1260-1277 AD Cairo Egypt Islamic Coin Gold Dinar Mamluk Lion Baybars VF++
Description: A gold coin from Baybars I (Al-Zahir Rukn Al-Din), who ruled Egypt and Syria during the period 658-676 AH (1260-1277 AD). Baybars is from the Bahari Mamluk dynasty. The coin shows the mint name as Al Qahira, current day Cairo, the capital of Egypt originally built by the Fatimids. The date of minting is missing. The coin has the famous Heraldic Lion Passant heading left on the obverse. The lion is visible, despite the granular nature of the coin which resulted from being struck from rusted dies. Please carefully review the scan as it is part and parcel of our description.
Date: Date off flan, struck in the period 658-676 AH (1260-1277 AD).
Mint: Minted in Cairo, Egypt.
Size and Weight: This is a gold Dinar, weighs 5.5 grams and is ~22 mm in diameter.
References: It is Album #880 and rates Scarce and is similar to Balog #28 strictly for the legends but not for the decorative accents.
Condition: I would grade this coin as a very fine or much better. The coin itself is much better than the photos suggest with very well defined and legible calligraphy. It has sharp, very readable and distinct writing. The coin was struck using rusted dies and hence the granularity you see. The mint name is not completely clear but can be inferred from what appears to be the letters "BeAlq...." along the edge of the reverse within the margin suggesting al-Qahira or Cairo. A definite quality coin. Please see photos for additional condition information.

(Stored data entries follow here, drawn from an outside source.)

First-principles data

Compound & Symmetry & System & Functional & Result & measured \\
\hline
GaAl2BP4 & R3m & - & PET-OMat-S (machine-learned potential) & lowest q = 0 optical phonon frequency ν_opt (minus sign if imaginary) 75.88 1/cm & - \\
MgC2 & P4_2/mnm, No. 136 & +1% biaxial strain in the (001) plane & r²SCAN & lowest q = 0 optical phonon frequency ν_opt (minus sign if imaginary) -104.4 1/cm; ⟨ε_∞⟩ 3.882; isotropically averaged refractive index n(λ → ∞) 1.970; optical birefringence (extraordinary minus ordinary) -0.155 & - \\
Zr6Cr3CuIr2 & Cmmm & - & GGA-PBEsol & lowest q = 0 optical phonon frequency ν_opt (minus sign if imaginary) 80.95 1/cm & - \\
Ti2TaMo3 & Cmmm, No. 65 & - & GGA-PBEsol & lowest q = 0 optical phonon frequency ν_opt (minus sign if imaginary) 121.2 1/cm & - \\
CaBiSbF8 & Cm, No. 8 & - & rVV10 & lowest q = 0 optical phonon frequency ν_opt (minus sign if imaginary) 60.00 1/cm & - \\
In4N2PAs & Pm, No. 6 & +4.5% shear strain between [010] and [001] & GGA-PBEsol & lowest q = 0 optical phonon frequency ν_opt (minus sign if imaginary) 37.67 1/cm & - \\
Na2TlPS4 & I-42m, No. 121 & - & GGA-PBEsol & lowest q = 0 optical phonon frequency ν_opt (minus sign if imaginary) 36.22 1/cm; ⟨ε_∞⟩ 5.153; isotropically averaged refractive index n(λ → ∞) 2.270; optical birefringence (extraordinary minus ordinary) 0.165 & - \\
A15 Ta3Au & - & +0.5% biaxial strain in the (001) plane & HSE & lowest q = 0 optical phonon frequency ν_opt (minus sign if imaginary) 77.16 1/cm & - \\
Ba2AuAs & R-3m, No. 166 & - & PET-MAD-S 1.6+D3(BJ) (machine-learned potential) & lowest q = 0 optical phonon frequency ν_opt (minus sign if imaginary) 57.51 1/cm & - \\
Ag3CoAl4 & P4/mmm, No. 123 & - & r²SCAN & lowest q = 0 optical phonon frequency ν_opt (minus sign if imaginary) 51.65 1/cm & - \\
berndtite (SnS2) & P-3m1, No. 164 & -1% uniaxial strain along [1-100] & r²SCAN+D3(BJ) & lowest q = 0 optical phonon frequency ν_opt (minus sign if imaginary) 207.3 1/cm; average lattice thermal conductivity at 300 K 12.11 W m-1 K-1; κ_lat ⊥ c at 300 K 16.93 W m-1 K-1; κ_L along the c axis at 300 K 2.485 W m-1 K-1; mean phonon thermal conductivity κ_ph at 300 K, excluding phonon-isotope scattering 12.39 W m-1 K-1 & SnS2 (P-3m1): thermal conductivity 3.45 W/(m K) (nanostructure, 16 nm, in the basal plane, 295 K, microfabricated thermoelectric measurement platform) \\
ScGeNO2 & Imma & - & BEEF-vdW & lowest q = 0 optical phonon frequency ν_opt (minus sign if imaginary) -247.7 1/cm & - \\
Hf2TaReS4Se4 & C2/m, No. 12 & - & r²SCAN+D3(BJ) & lowest q = 0 optical phonon frequency ν_opt (minus sign if imaginary) -107.6 1/cm & - \\
Ta2SiC & Immm, No. 71 & - & HISS & lowest q = 0 optical phonon frequency ν_opt (minus sign if imaginary) 82.80 1/cm & - \\
Hf3Ni & P4/mmm, No. 123 & - & MACE-MPA-0 (machine-learned potential) & lowest q = 0 optical phonon frequency ν_opt (minus sign if imaginary) 73.64 1/cm & - \\
ScSbSe & I4/mmm & - & HSE & lowest q = 0 optical phonon frequency ν_opt (minus sign if imaginary) -122.0 1/cm & - \\
PtRuNi2Si2 & P4mm & - & GGA-PBEsol & lowest q = 0 optical phonon frequency ν_opt (minus sign if imaginary) 108.0 1/cm & - \\
Pb4CdSTe4 & R-3m, No. 166 & - & r²SCAN & lowest q = 0 optical phonon frequency ν_opt (minus sign if imaginary) 24.64 1/cm & - \\
MoCr5 & C2/m, No. 12 & - & HSE & lowest q = 0 optical phonon frequency ν_opt (minus sign if imaginary) 162.6 1/cm & - \\
V2Sn & I4/mmm, No. 139 & at 9 GPa & r²SCAN & lowest q = 0 optical phonon frequency ν_opt (minus sign if imaginary) 201.2 1/cm & - \\
BiNbO4 & I4_1/a, No. 88 & - & r²SCAN & lowest q = 0 optical phonon frequency ν_opt (minus sign if imaginary) 70.01 1/cm & - \\
MgBeZnSe3 & P3m1, No. 156 & - & GGA-PBEsol & lowest q = 0 optical phonon frequency ν_opt (minus sign if imaginary) 44.34 1/cm; ⟨ε_∞⟩ 6.035; isotropically averaged refractive index n(λ → ∞) 2.457; optical birefringence (extraordinary minus ordinary) -0.017 & - \\
B5N3PAs & Imm2, No. 44 & +0.75% shear strain between [001] and [100] & GGA-PBEsol & lowest q = 0 optical phonon frequency ν_opt (minus sign if imaginary) 163.9 1/cm & - \\
VSi2 & Fddd, No. 70 & on the lattice of TiSi2 & MACE-MPA-0 (machine-learned potential) & lowest q = 0 optical phonon frequency ν_opt (minus sign if imaginary) 152.9 1/cm & - \\
Mg2TiNbO6 & R3, No. 146 & - & MACE-MPA-0 (machine-learned potential) & lowest q = 0 optical phonon frequency ν_opt (minus sign if imaginary) 169.3 1/cm & - \\
Sn2ZrSiO6 & R3, No. 146 & - & r²SCAN+rVV10 & lowest q = 0 optical phonon frequency ν_opt (minus sign if imaginary) 117.3 1/cm & - \\
YAuCu & I4mm, No. 107 & - & GGA-PBEsol & lowest q = 0 optical phonon frequency ν_opt (minus sign if imaginary) 97.53 1/cm; phonon resistivity ρ_ph perpendicular to c at T = 300 K 14.71 μΩ·cm; e-ph resistivity at 300 K (I ∥ c) 14.86 μΩ·cm; electron-phonon mass enhancement parameter λ 0.272; electron mean free path λ (300 K) 10.51 nm & - \\
Sc2ZnIn & Fm-3m, No. 225 & - & HSE & lowest q = 0 optical phonon frequency ν_opt (minus sign if imaginary) 132.6 1/cm & - \\
CuHg2AlS4 & I-4, No. 82 & - & GGA-PBEsol & lowest q = 0 optical phonon frequency ν_opt (minus sign if imaginary) 37.09 1/cm; average lattice thermal conductivity at 300 K 1.334 W m-1 K-1; κ_lat ⊥ c at 300 K 1.367 W m-1 K-1; mean phonon thermal conductivity κ_ph at 300 K, excluding phonon-isotope scattering 1.339 W m-1 K-1 & - \\
thortveitite-type In2Si2O7 & - & +1% uniaxial strain along [001] & PET-MAD-S 1.6 (machine-learned potential) & lowest q = 0 optical phonon frequency ν_opt (minus sign if imaginary) 107.7 1/cm & - \\
RbCaAuS2 & Cmme, No. 67 & - & r²SCAN & lowest q = 0 optical phonon frequency ν_opt (minus sign if imaginary) -33.76 1/cm & - \\
ScGaAl & Pmma, No. 51 & - & GGA-PBEsol & lowest q = 0 optical phonon frequency ν_opt (minus sign if imaginary) 76.06 1/cm & - \\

Historic Perspective: The word Mamluks in Arabic means "owned", hence their nickname "Slave Kings". They succeeded the Ayyubids and ruled Egypt and Syria for about 250 years. They had been recruited by the Ayyubids and then, like the Turkish mercenaries of the Abbasid caliphs, had usurped power from their enfeebled masters. Unlike their predecessors, however, they were able to maintain their power, and they retained control of Egypt until the Ottoman conquest in 1517. Militarily formidable, they were also the first power to defeat the Mongols in open combat in 1260, at Ayn Jalut near Nazareth in Palestine. The Mamluk sultans are usually divided into two dynasties, the Bahris (1250 - 1382 AD), chiefly Turks and Mongols, and the Burjis (1382 - 1517 AD), chiefly Circassians. These names arise from the location of the barracks of the Mamluks within the city of Cairo (Al Kahira). Those originating from the barracks on an island in the Nile are Bahari (sea dwellers) and those who were in the towers are the Burjis (the tower dwellers). The Bahri sultans were usually selected from a few chief families, but during Burji times there was scant respect for hereditary principle in the selection of rulers. Neither dynasty was able to exercise more than a limited power over the turbulent Mamluk soldiers. The sultans reigned, on average, less than seven years and usually met violent ends. In spite of the dangers that threatened the sultans at home, they usually conducted a vigorous foreign policy. They defeated the last of the Crusaders and repulsed the Mongol invasion of Syria. At times they held all Palestine and Syria and the holy places of Arabia. Even after the Ottomans occupied Egypt they wheeled quite a bit of power until Mohammad Ali massacred the last of them at the Cairo Citadel in the early 1800's.